Prosody Controls

MCP Voice Engine provides event-driven prosody controls that shape cadence and intonation intentionally — without destabilizing pitch targets.

Expressive prosody

Accents and boundary tones are applied as discrete events, not global style knobs. This lets you shape specific words or phrases while keeping the rest of the utterance stable.

Key properties enforced by the test suite:

Behavior	What it means
Accent locality	Accents affect only the target pitch region — no smear into adjacent syllables
Question vs statement	Rising boundary tone for questions, falling for statements — reliably distinct
Post-focus compression	Focus events have consequences — compressed pitch range after the focal word
Deterministic event ordering	Same prosody event sequence always produces the same pitch curve
Style monotonicity	Expressivity increases (expressive > neutral > flat) without increasing instability

Meaning tests

The test suite goes beyond “does it run” to enforce communicative behavior. These are semantic guardrails that verify the engine produces musically and linguistically meaningful output.

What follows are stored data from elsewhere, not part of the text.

formula	symmetry	method	lightness in the CIE L*a*b* color space
triclinic Sc3SbN	P1, #1	ML-r2SCAN	64
monoclinic Sr4Sc3Au2	C2/m, #12	ML-r2SCAN	79
Ni2GaAl3	Fmmm	ML-r2SCAN	78
tetragonal Li2AlCoIrAu2	I4/mmm, #139	ML-r2SCAN	82
monoclinic AuIr5Ga6	P2/m, #10	ML-r2SCAN	76
tetragonal AuNi2Sb2	P4/nmm, #129	ML-r2SCAN	79
hexagonal Ni2ZrSn	P63/mmc, #194	ML-r2SCAN	74
orthorhombic Sr3ScTi4	Immm, #71	ML-r2SCAN	78
orthorhombic FePtNiIr	Pmmm, #47	ML-r2SCAN	85
monoclinic Ca2TiNi2	C2/c, #15	ML-r2SCAN	78
Mg2Ir5PSi2	P4/mbm	ML-r2SCAN	75
Sc2TaCo3	Cmmm	ML-r2SCAN	75
tetragonal Hf2AlRu	P4/mmm, #123	ML-r2SCAN	79
TiPt8Cu2	C2/m	ML-r2SCAN	86
orthorhombic YNiIn3	Pnma, #62	ML-r2SCAN	79
tetragonal SrMn3Nb5Ga6Fe	P4/mmm, #123	ML-r2SCAN	78
tetragonal NbZnAu2	I-4m2, #119	ML-r2SCAN	76
tetragonal CuAu5	P4/mmm, #123	ML-r2SCAN	83
La6TaTi7V4C6	Cm	ML-r2SCAN	77
tetragonal Ca2Ag3Zn4Ni	P-4m2, #115	ML-r2SCAN	89
AuCe4SeS2	P2/m	ML-r2SCAN	70
trigonal Ba16Mg7In11Pd2	P31m, #157	ML-r2SCAN	78
cubic Ti2FeRu	Fm-3m, #225	ML-r2SCAN	82
tetragonal Zr2Mn2Al4Cu11Ir2	P4/nmm, #129	ML-r2SCAN	78
rhombohedral Sc2GaN	R-3m, #166	ML-r2SCAN	75
orthorhombic Ba2Pt9Al16	Immm, #71	ML-r2SCAN	77
ScGe2As2Rh6	P-6	ML-r2SCAN	77
Sr2Fe18Co3Cu4Pt9	Pn-3	ML-r2SCAN	80
orthorhombic ordered Al0.5In0.5ZnGe2As4	Fmm2, #42	ML-r2SCAN	68
orthorhombic Co3Sb3Nb2	Pmmm, #47	ML-r2SCAN	77
LaZrPt	P4/nmm	ML-r2SCAN	77
orthorhombic Ti2Rh3Pt3	Pmmm, #47	ML-r2SCAN	85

Each meaning test checks a specific communicative property:

Accent locality — an accent on word 3 should not affect the pitch of word 1 or word 5
Question rise — a question boundary tone should produce measurably higher terminal pitch than a statement
Post-focus compression — words after a focus event should have a narrower pitch range
Event ordering — given the same event sequence, the output must be bit-identical
Style monotonicity — increasing expressivity should increase pitch variation without increasing jitter

Style levels

The engine supports multiple style levels with a strict monotonicity guarantee:

flat < neutral < expressive

Higher expressivity means more pitch variation and wider dynamic range, but never more instability. This is verified by comparing jitter metrics across style levels.